I have been trying to track down an issue that we’re seeing in our database, and after some time debugging, I believe it has to do with Timescale. However, it is not clear to me yet whether it’s a misunderstanding/misuse of Timescale which is contributing to the problem as I am relatively new to it.
I will start by describing the issue. In our database, we have a table which is used to store time-series data for a number of “feeds” as well as some other related things. This table is a Timescale hypertable. Here’s an overview of its schema:
- id: PK UUID
- feed_id: FK
- foo_id: FK
- bar_id: FK
- timestamp: used for hypertable
- value: to be aggregated
With this table, we perform queries like:
-- time-series data
select time_bucket_gapfill('1 day', timestamp) as bucket, interpolate(sum(value))
from our_hypertable
where feed_id = '...' and foo_id = '...'
group by bucket;
and
-- non-time-series summary
select sum(value)
from our_hypertable
where feed_id = '...' and foo_id = '...'
group by bucket;
On certain pages there are a lot of queries like these that are fired off for various “feeds” and over time and growth these pages have slowed down. One hot-spot optimization we have considered making is periodically calculating the non-time-series summary and caching it for various page views. So we set up a job to run periodically over all “foos” (a small table) to calc and cache their summaries.
This is where the problem began. We noticed that when running these jobs, the queries would execute very quickly (a few milliseconds) but the db CPU would spike up 20-30% after a few jobs and never recover. By the middle of the run (100 or so jobs) the CPU would peg out at 100% and not recover until the work was cancelled or done. The queries run in these jobs were the same as are run on page views, so we did a little more testing and noticed that even a few rapid refreshes of the page would get CPU utilization up to 30-50% (note: this is a relatively low-traffic site, so it seems we only happened to not have encountered the issue by chance during general page usage)

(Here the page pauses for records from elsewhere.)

# Surrogate-model predictions for real and hypothetical materials (not calculations)

Calculations on Hf28AlInAs2N3 [P-4m2] with ML-DFT (r2SCAN) yield a bulk modulus (K) of 131 GPa.
Calculations on Sm₂O₂Se [P3̄m1] with ML-DFT (r2SCAN) yield a bulk modulus (K) of 115 GPa.
With ML-r²SCAN+U+rVV10, we obtain for Cu₂₀NbO₄₀As₇ [P1] a bulk modulus (K) of 84 GPa.
With ML-DFT (r2SCAN), we obtain for Ho₂Al₄Ge₃Rh₆W₄ [P6/mmm] a bulk modulus (K) of 187 GPa.
Calculations on La2W3O12 [C2/c] with ML-r²SCAN+U yield a bulk modulus (K) of 61 GPa.
With ML-r²SCAN+rVV10, we obtain for Ac₄GePO [I4mm] a bulk modulus (K) of 59 GPa.
Calculations on Hg₂₁Cd₇Mg₄Te₈Se₂₄ [P2/c] with ML-r²SCAN+rVV10 yield a bulk modulus (K) of 40 GPa.
Calculations on Zn₁₆Ag₇TlB₈O₃₂ [P6₃mc] with ML-DFT (r2SCAN) yield a bulk modulus (K) of 139 GPa.
With ML-r²SCAN+rVV10, we obtain for C₉H₁₈B₁₀ [P1̄] a bulk modulus (K) of 13 GPa.
Calculations on GaAg4Hf5 [P4/mmm] with ML-DFT (r2SCAN) yield a bulk modulus (K) of 120 GPa.
With ML-DFT (r2SCAN), we obtain for Li2CaSiO4 [P63cm] a bulk modulus (K) of 95 GPa.
With ML-DFT (r2SCAN), we obtain for Ag₄TeSe [C2/c] a bulk modulus (K) of 42 GPa.
Calculations on Pd5SbP [P4/mmm] with ML-DFT (r2SCAN) yield a bulk modulus (K) of 164 GPa.
With ML-r²SCAN+rVV10, we obtain for Sc₃₀Ge₃Sb₄Te₉ [Imm2] a bulk modulus (K) of 78 GPa.
Calculations on Mo₃Ta₃La₃K₉N₁₇ [P2₁] with ML-DFT (r2SCAN) yield a bulk modulus (K) of 58 GPa.
With ML-DFT (r2SCAN), we obtain for the Mg-Ta-Ti-Cr compound Mg₃Ta₄Ti₁₅Cr₃ [R3̄m] a bulk modulus (K) of 110 GPa.
With ML-DFT (r2SCAN), we obtain for the yttrium palladium silicide YPdSi [P2/m] a bulk modulus (K) of 116 GPa.
With ML-DFT (r2SCAN), we obtain for Li3F [Fm-3m] a bulk modulus (K) of 28 GPa.
Calculations on Bi₃Sb₄As₃P₂ [Pm] with ML-r²SCAN+rVV10 yield a bulk modulus (K) of 38 GPa.
With ML-DFT (r2SCAN), we obtain for the Ca-Mn-Ag-Co compound Ca₂MnAgCo [P4/mmm] a bulk modulus (K) of 45 GPa.
Calculations on the lutetium indium oxide Lu₃InO [Pm3̄m] with ML-DFT (r2SCAN) yield a bulk modulus (K) of 94 GPa.
With ML-DFT (r2SCAN), we obtain for the Sr-Mg-Ni compound Sr₂MgNi₂ [C2/c] a bulk modulus (K) of 37 GPa.
Calculations on C₁₄H₈MnF₄N₄O₄ [P1̄] with ML-r²SCAN+rVV10 yield a bulk modulus (K) of 16 GPa.
With ML-DFT (r2SCAN), we obtain for the thallium tungsten oxide Tl₂WO₆ [P222₁] a bulk modulus (K) of 115 GPa.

Values estimated by a neural network for materials that may not exist.

formula, functional, remark, W_sep [J m-2]
P63/mcm Ti5Si3(10-10) on I4/mmm Ca2ZnN2(001), ML-r²SCAN+rVV10, this method failed a lab check, 2.56
"AgGaTe2(110) [I-42d]/BaSnO3(100) [Pm-3m], coincidence cell 3", ML-r²SCAN+rVV10, this method failed a lab check, 0.83
Ni3C(01-12) [R-3c]/BAs(110) [F-43m], ML-r²SCAN+rVV10, this method failed a lab check, 2.94
"Bi2SiO5(100) [Cmc21]/C(110) [Fd-3m], coincidence cell 2", ML-r²SCAN+rVV10, this method failed a lab check, 2.58
Ti(0001) [P63/mmc]/CuInS2(110) [I-42d], ML-r²SCAN+rVV10, this method failed a lab check, 3.11
FePd(001) [P4/mmm]/GaSe(0001) [P-6m2], ML-r²SCAN+rVV10, this method failed a lab check, 1.01
MgBr2(0001) [P-3m1]/TaSb2(10-1) [C2/m], ML-r²SCAN+rVV10, this method failed a lab check, 0.21
MoC(11-20) [P-6m2]/SrCN2(11-20) [R-3m], ML-r²SCAN+rVV10, this method failed a lab check, 1.45
"Ta2C(10-10) [P-3m1]/HoAuSn(110) [F-43m], coincidence cell 2", ML-r²SCAN+rVV10, this method failed a lab check, 3.31
Mg(0001) [P63/mmc]/Bi2O2Se(101) [I4/mmm], ML-r²SCAN+rVV10, this method failed a lab check, 1.04
P4/mmm MnAl(001) on P42/mnm ZnF2(100), ML-r²SCAN+rVV10, this method failed a lab check, 1.72
VB(010) [Cmcm]/RbSmSe2(11-20) [R-3m], ML-r²SCAN+rVV10, this method failed a lab check, 1.43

Estimates, from a fitted model

# ML-estimated band gap [eV]; ML-estimated thermal conductivity [W/(m K)]; ML-estimated static dielectric constant ε_s
Ca2NdNbO6 is 3.9 1.9 28
CrCO3 is 3.3 10 7.9
BaLa2ZnTe5 is 1.3 0.63 18
In0.3Si0.7Sb is 0.47 4.3 21
Tb2Tc2Te7 is 0.11 1.0 21
FeEuGeSe4 is 1.6 1.1 14
Eu3Mn3Ag4S3F5 is 2.0 1.3 14
Rb2Te3SO13 is 2.7 1.7 12
Cs3P0.2Bi1.8Cl9 is 3.1 0.30 11
Rb5GeAs3 is 0.9 0.72 11
CsZn4In5Se9.6Te2.4 is 1.9 1.0 10
CuAl0.45Ga0.55O2 is 2.8 5.4 9
Al2Zn0.98Fe0.02O4 is 5.3 11 8
Rb2Hg3Se4 is 2.0 0.38 14
K12V4Ir3O22 is 1.4 1.5 8
RbIn2S7Br is 2.6 0.8 11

In summary, it is strange to us that the db is able to quickly execute our queries while having a sort of residual CPU affect from them. Forgive me for speaking in somewhat vague generalities here. I can provide more details to specific questions, but my hope was to get the conversation started and go from there. I am also somewhat hopeful that this is a “you don’t know what you don’t know” situation w.r.t. timescaledb usage, e.g. “oh, tsdb does this specific background work shortly after being queries, you should use a continuous aggregate” or some such.
Thanks for taking the time to read! Looking forward to hearing your thoughts
Tech details:
- self-hosted
- tsdb v2.8.1
- pgdb v14